In fact, Dr. Sadie is not completely candid. The mistake appeared in the final typescript, but Mr. Porter has assured me that the original draft was correct, and Dr. Sadie has admitted to me that this draft was seen and edited by his staff. In view of the complaints of several distinguished musicologists about the irrelevant and mistaken interference with their texts by the Grove office, the chances are very great that the error was made in that office. Indeed, the last time I saw Dr. Sadie, I pointed out to him a misleading use of the term “rounded binary form” in his article on Mozart, and he replied indignantly that he never used the expression; it appears that not even the editor-in-chief’s text was safe from the hands of the subeditors.

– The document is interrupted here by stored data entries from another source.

{"compound": "HfN on nitride planes Al·Al·Al·Al·Al·Al·Al·Al·Al·Al on GaN at −2% strain", "method": "PBE", "remark": "planes in order from the GaN", "buckling height of the least buckled nitride plane [Å]": 0.60, "depth of the 2DEG in the channel [Å]": 11.1, "subband energy separation [eV]": 0.336}
{"compound": "HF + CF₃COOH (T = 240 °C, p = 1500 Pa)", "method": "B3LYP-D3(BJ)", "remark": "the pressure is the additive's, beside 1,000 Pa of HF", "helper saddle energy (nitride) [eV]": -0.45, "additive-assisted transition-state energy on oxide [eV]": 0.26}
{"compound": "tetragonal BrFPb", "space_group": "P4/nmm", "method": "DD-r²SCANH with spin-orbit coupling", "theoretical band gap [eV]": 3.89}
{"compound": "Ti2WB6", "space_group": "C2/m", "method": "r2SCAN", "D_calc [g cm⁻³]": 7.46, "energy above the lowest-energy combination of other phases [meV atom⁻¹]": 49, "cohesive energy [eV atom⁻¹]": 6.85, "DOS at the Fermi level [per eV per atom]": 0.27}
{"compound": "orthorhombic O₄Pr₄S₃", "space_group": "Amm2", "method": "HSE06", "mean atomic volume [Å3/atom]": 19.4}
{"compound": "tetragonal P₃Pr₂Pt₄", "space_group": "I4̄m2", "method": "r2SCAN", "D_calc [g cm⁻³]": 11.50, "energy above the lowest-energy combination of other phases [meV atom⁻¹]": -18, "DOS at the Fermi level [per eV per atom]": 0.23}
{"compound": "tetragonal AcB₄Ir₄", "space_group": "P4₂/n", "method": "PBEsol", "theoretical band gap [eV]": 0.00}
{"compound": "trigonal BrCa₂H₃", "space_group": "P3̄m1", "method": "r2SCAN", "mean atomic volume [Å3/atom]": 15.0}
{"compound": "alpha-Sn", "space_group": "Fd-3m", "observed": "density 5.77 g/cm³ (α (gray tin, diamond cubic)), cohesive energy 3.12 eV per atom (α)", "method": "PBE", "D_calc [g cm⁻³]": 5.35, "energy above the lowest-energy combination of other phases [meV atom⁻¹]": 0, "cohesive energy [eV atom⁻¹]": 3.17, "DOS at the Fermi level [per eV per atom]": 0.08}
{"compound": "SbTe3", "space_group": "R-3m", "method": "r²SCAN+rVV10", "D_calc [g cm⁻³]": 6.67, "energy above the lowest-energy combination of other phases [meV atom⁻¹]": 107, "cohesive energy [eV atom⁻¹]": 2.52, "DOS at the Fermi level [per eV per atom]": 0.56}
{"compound": "Si: the Si(001) surface with 3 N and 2 H added, structure 448b29", "method": "PBEsol", "ΔE vs. initial structure [eV]": -2.56}
{"compound": "SnS doped to 10^19 cm⁻³ with lithium, grown at 400 °C in 10^−2.5 bar of hydrogen with the anion chemical potential a fraction 1 of the way from the anion-poor to the anion-rich limit, and subsequently annealed at 275 °C", "method": "r²SCAN", "remark": "hydrogen from H2 or its compound with the anion, whichever gives it the lower chemical potential; in holes, at the solubility limit", "common logarithm of the doping limit per cubic centimetre": 20.37}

Dr. Sadie’s remarks about my “Sonata Forms” entry are similarly disingenuous. Of course his criticisms were more specific than “too speculative” and, equally obviously, I did not find them cogent. I stand by my account as correct. I thought “too speculative” covered it nicely—too adventurous and original from my point of view, too dubious and lacking in solidity from Grove’s.

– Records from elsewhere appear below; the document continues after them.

| Crystal | Symmetry | System | Method | Remark | Result | experiment |
|---|---|---|---|---|---|---|
| La₅Pt₂ | C2/c, no. 15 | (001)-oriented surface, thickness t = 7.2 Å | SG4 | - | calculated band gap 0.00 eV | - |
| GdMn2Si2 | I4/mmm | - | HSE06 | - | net magnetic moment 2.80 μB per atom | saturation moment per atom = 0.9 μB (tetragonal ThCr2Si2-type, 5 K, vibrating sample magnetometry) |
| SrNiAl2 | Cmcm | Sn substituting for Al, 1 in 16 | rev-vdW-DF2 | - | density of states within about 0.4 eV of the Fermi level 0.505 states/eV per atom | - |
| Cu₂ZnAl₂ | Pmmn, no. 59 | (100)-oriented surface, thickness t = 8.1 Å | r²SCAN | - | density of states within about 0.2 eV of the Fermi level 0.333 states/eV per atom | - |
| Zr₁₀CrSb₄As | C2, no. 5 | point defect Sbᵢ (q = 0), supercell size: 32 atoms, reference: pure elements | AM05 | doubtful: it includes the strain energy of another functional's geometry | formation energy 1.47 eV | - |
| CoV | - | film, in (110) orientation,, t ≈ 10 Å, outermost Co atoms replaced with Ru | HSE06 | doubtful | work function 4.82 eV | - |
| Ba₂Mg₄Sn₃Ge | C222, no. 21 | point defect Cd_Mg (site 3 of 3), 1 in every 12 substituted | PBEsol | - | density of states within about 0.4 eV of the Fermi level 0.281 states/eV per atom | - |
| PtNi2Cu3 | Cm | (010) surface, 3.9 Å film | HSE06 | doubtful | net magnetic moment 0.38 μB per atom | - |
| LaAg3Zn2 | P63/mmc | (10-10) surface, 3.9 Å film | PBEsol | - | work function 3.88 eV | - |
| half-Heusler HfPtPb | - | (110)-oriented surface, thickness t = 4.5 Å | HISS | doubtful: it includes the strain energy of another functional's geometry | surface energy 1.55 J/m² | - |
| Ni₂Pt₂Al₃Si₅ | Fmm2, no. 42 | - | PBEsol | - | volume 14.8 Å³ per atom | - |
| W₂RuIr₄Cu | P3m1, no. 156 | (112̄0)-oriented surface, thickness t = 6.8 Å | r²SCAN | - | density of states within about 0.2 eV of the Fermi level 0.975 states/eV per atom | - |
| Ba3Pt7Ga2 | C2/m | (100) surface, 13.8 Å film | rev-vdW-DF2 | - | density of states within about 0.2 eV of the Fermi level 0.446 states/eV per atom | - |
| Ti₃Ru₂Au | P4/mmm, no. 123 | - | PBEsol | - | formation energy -0.60 eV per atom | - |
| TiS | I41md | - | SevenNet-0 (machine-learned potential) | - | formation energy -1.39 eV per atom | TiS (P63/mmc): formation enthalpy = -65 kcal/mol (298 K) |
| LaCrS₃ | Pnma, no. 62 | point defect P_S (next to 2 Cr), 1 in every 24 substituted | HSE06 | - | calculated widest gap near the Fermi level 0.455 eV; calculated gap between filled and empty levels 0.455 eV; net spin moment of the cell 23 μB; largest spin moment on one atom 3.068 μB | - |
| SrRuGa | P4/nmm, no. 129 | (101)-oriented surface, thickness t = 7.5 Å | optB88-vdW | doubtful | density of states within about 0.2 eV of the Fermi level 0.487 states/eV per atom | - |
| LaPd₅Al₂ | I4/mmm, no. 139 | - | r²SCAN | - | lattice constant a 4.188 Å; lattice constant c 15.07 Å | - |
| MgCd3S2Te2 | Cm | (010) surface, 10.9 Å film | r²SCAN | - | calculated smallest direct gap 2.128 eV | - |
| La₄RuAu₃ | Pmm2, no. 25 | - | vdW-DF-cx | doubtful: it includes the strain energy of another functional's geometry | formation energy -0.61 eV per atom | - |
| TaNbW₂C₃ | R3m, no. 160 | point defect Si_C (site 3 of 3), 1 in every 12 substituted | SOGGA | doubtful: it includes the strain energy of another functional's geometry | substitution energy 2.93 eV | - |
| Ba₂ZnAl | R3m, no. 160 | - | PBEsol | - | elastic Debye temperature 107.8 K | - |
| VWIrRh5 | Amm2 | - | RPA@r2SCAN | - | formation energy -0.39 eV per atom | - |
| UMnO4 | Imma | neutral U vacancy, 24-atom cell | PBEsol+SOC | doubtful: the moment doesn't fit the electron count, so bands are partly filled on this k-mesh | net spin moment of the cell 13.17 μB; largest spin moment on one atom 3.091 μB; largest orbital moment on one atom, in size 0.218 μB | - |
| Mg₂ZnN₂ | I4/mmm, no. 139 | (110)-oriented surface, thickness t = 11.1 Å | PET-OMat-S+D3(BJ) (machine-learned potential) | - | surface energy 0.99 J/m² | - |
| CdI2-type silicon(IV) sulfide | - | point defect Ir_Si, 1 in every 9 substituted | PBEsol | doubtful: it includes the strain energy of another functional's geometry | substitution energy 0.52 eV | - |
| CsK₂OsO₄ | I4̄m2, no. 119 | (100)-oriented surface, thickness t = 12.8 Å | PBEsol | - | work function 3.05 eV | - |
| Pt2NiCu5 | P-4m2 | Mn substituting for Cu (site 3 of 6), 5% Mn | PBEsol | - | density of states within about 0.4 eV of the Fermi level 0.742 states/eV per atom; spin polarisation near the Fermi level -7.22 %; net spin moment of the cell 5.4 μB; largest spin moment on one atom 3.639 μB | - |
| hcp Co | P63/mmc | As substituting for Co, 1 in 36 | r²SCAN | - | substitution energy 0.10 eV | - |
| Sr₂In₂O₅ | C2/m, no. 12 | (100)-oriented surface, thickness t = 14.4 Å | r²SCAN | - | calculated band gap 1.87 eV | - |
| dilithium oxide (Li₂O) | P4₂/mnm, no. 136 | (100)-oriented surface, thickness t = 10.7 Å | EV93 | - | electron affinity 1.19 eV | - |
| chalcopyrite cadmium silicon diphosphide | - | - | r²SCAN | - | mean electron effective mass 0.34 electron masses | - |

Dr. Sadie’s first and third points are well taken: I ought to have called attention to the wealth of ethnomusicological information now made available, and I should have praised two of the four articles he mentions in point 3. I enjoyed the last sentence of his letter which has real bite and style. An editor who printed a detailed entry on a nonexistent Scandinavian composer (his name compounded of two railway stations outside Copenhagen) is not, however, well placed to reproach anyone with spelling errors.
The other points raised have no merit. For example, a rocket theme (according to the definition in Grove whose volume and page number the editors refuse to divulge to the public) is “a rising triadic theme in equal note values.” I can see that knowing what a rocket is might make you guess the “rising” part—but “triadic”?—“equal note values”? Points 2, 7, 8, and 9 are particularly feeble.
Dr. Sadie’s dictionary does not need his defense. My criticisms of certain aspects of it will be forgotten in a few weeks by everybody except Dr. Sadie, while musicians and music-lovers will continue to use the New Grove gratefully and admiringly—with some reservations—for years to come.